Depth of field is one of the most important aspects of any shot. It can guide the viewer’s eye to the area of the scene you want them to look at while also eliminating distractions in the background or foreground.

The technical side of it can also ensure that everything you need in focus is, in fact, in focus and clear for the view. And, there’s the creative aspect where shallow or deep depth of field just looks better.

Director/cinematographer Jason J. Tomaric from FilmSkills put together an informative video explaining how filmmakers can control the depth of field in their images and what impact that can have on the shot.

The choice of how much depth of field one needs is creative. The act of controlling the amount of depth of field is highly technical. Balancing both of these needs is key to good cinematography.

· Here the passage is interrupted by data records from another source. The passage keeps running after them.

Calculated properties

Crystal & Symmetry & Functional & Remark & Result \\
\hline
Y3AgAu2Zn2In & Amm2 & r²SCAN & - & electric field gradient (EFG) V_zz at indium nuclei -8.50 ×10²¹ V/m²; EFG asymmetry parameter η at the In site 0.13; In NQCC (absolute value) 159 MHz; highest-frequency In NQR line 26.4 MHz \\
ScZrGe2 & P2/c & r²SCAN & - & mean interband ε″ (800–2500 nm) 31 \\
SiO2 & C222 & r²SCAN & - & c-axis hole effective mass 39 mₑ \\
Sr2GdWO6 & C2/m & HSE & - & max. abs. magnetic moment per Gd atom (within atomic spheres) 6.85 Bohr magnetons; max. abs. magnetic moment per W atom (within atomic spheres) 0.41 Bohr magnetons \\
AgTiO(PO4) & C2/c & r²SCAN & - & CBM effective mass 2.10 mₑ \\
Pd2AgSe & Cmcm & r²SCAN & metallic, and in good metals electrons carry most of the heat & Pugh's ductility index (B/G) 5.91; compressional wave velocity 3.93 km s⁻¹; speed of sound (transverse waves) 1.46 km s⁻¹; mean sound velocity v_m 1.66 km s⁻¹; T_D 191 K; κ_min 0.57 W/mK \\
C10H22O4SeSn2 & P-1 & r²SCAN+rVV10 & - & Sn 5s orbital occupancy per atom 1.0; mean energy of the filled tin 5s states measured from the valence band edge -6.65 eV; Sn 5p orbital occupancy per atom 1.5; mean energy of the filled tin 5p states measured from the valence band edge -3.22 eV; H 1s orbital occupancy per atom 0.7; mean energy of the filled hydrogen 1s states measured from the valence band edge -5.17 eV \\
MgHfCoRh & F-43m & r²SCAN & - & interband part of Im ε(ω) at a photon energy of 0.5 eV 40; interband part of Im ε(ω) at a photon energy of 0.75 eV 29; interband part of Im ε(ω) at a photon energy of 1 eV 22; interband part of Im ε(ω) at a photon energy of 1.25 eV 21; interband part of Im ε(ω) at a photon energy of 1.5 eV 22; interband part of Im ε(ω) at a photon energy of 2 eV 20 \\
C12H8FeN2 & P21/m & r²SCAN+rVV10 & - & NN H–C separation 1.08 Å; NN N–C separation 1.16 Å; NN C–C separation 1.41 Å; NN Fe–C separation 2.01 Å \\
MgRhZn4 & Pmma & r²SCAN & - & interband part of Im ε(ω) at a photon energy of 3 eV 16; interband part of Im ε(ω) at a photon energy of 5 eV 5.1 \\
La2Pt3Cu & Fmmm & r²SCAN & - & mean interband ε″ (800–2500 nm) 20 \\
Ca2Ir4GeP3 & P-4m2 & r²SCAN & - & energy width ΔE of the hyperbolic window 0.14 eV; mean interband ε″ (800–2500 nm) 36 \\
Ca3Ni8In4 & P63mc & r²SCAN & - & electric field gradient (EFG) V_zz at calcium nuclei -1.44 ×10²¹ V/m²; EFG asymmetry parameter η at the Ca site 0.77; Ca NQCC (absolute value) 1.42 MHz; highest-frequency Ca NQR line 0.285 MHz \\
TiAl3-type Pd3Tl & I4/mmm & r²SCAN & - & bare plasma frequency ω_pl 5.75 eV; Fermi-surface rms average of v_F 7.86 ×10⁵ m/s; ρ_0λ product 11.9 ×10⁻¹⁶ Ω m²; ħω_p,min 5.46 eV; maximum plasma frequency 6.29 eV; ρλ product along the best axis 9.95 ×10⁻¹⁶ Ω m² \\
Co4Ge5 & P21/m & r²SCAN & - & (ρλ)_max (worst transport axis) 103 ×10⁻¹⁶ Ω m² \\
La4Co3In16 & P4/mmm & r²SCAN & - & La 5d orbital occupancy per atom 2.5; occupied La 5d band center relative to the Fermi level -2.28 eV; La 4f orbital occupancy per atom 0.1; occupied La 4f band center relative to the Fermi level -1.31 eV; Co 3d orbital occupancy per atom 8.0; occupied Co 3d band center relative to the Fermi level -1.42 eV \\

Let’s define depth of field. In the simplest terms, depth of field refers to the area where objects are in acceptable focus. There are a couple technical reasons that will affect your ability to control depth of field.

Size of Image Sensor/Area

Image Credit Sony

In very general ideas, the larger your sensor or film, the shallower you can get your depth of field. Technically this isn’t exactly the case since there are so many pieces to actual depth of field, but for most people the larger sensors are a quick way to achieve that look. Conversely, the smaller the sensor the deeper the depth of field.


Probably among the biggest control points for depth of field is the aperture. Closing the aperture will increase depth of field while opening it will make it shallower. This is why lens choice is super important. An f/1.4 lens can create an image with a much shallower depth of field than a similar lens that only reaches f/2.8.

Focal Length

Image Credit: Vazen

If you are talking purely about how most people use different focal length lenses, you will probably notice that longer focal length lenses have an easier job getting a shallow depth of field. Practically speaking, since the lens allows you to change perspective and your distance from the subject that is how you are getting the shallower depth of field.

Distance from the Lens

This is one of the least understood aspects of depth of field – and the bane of all macro photographers. Distance from the lens will affect your depth of field dramatically. The closer you are the shallower the depth of field even at all the same aperture settings.

Why Does This Matter?

Depth of field is an important tool for filmmakers. 

  • Provides a focused point for the audience to look in the frame.
  • Aesthetics are impacted.
  • When combined with focal length choices the emotion of the scene/shot are affected.

Examples include focusing on a single character in a scene to create a deeper connection with the subject. Or using deep depth of field to capture an epic landscape.

Do you have any suggestions for how to use depth of field creatively? My take is that you shouldn’t just set all your lenses wide open and forget about it. Many new filmmakers equate shallow depth of field with good without considering why they are shooting with shallow depth of field.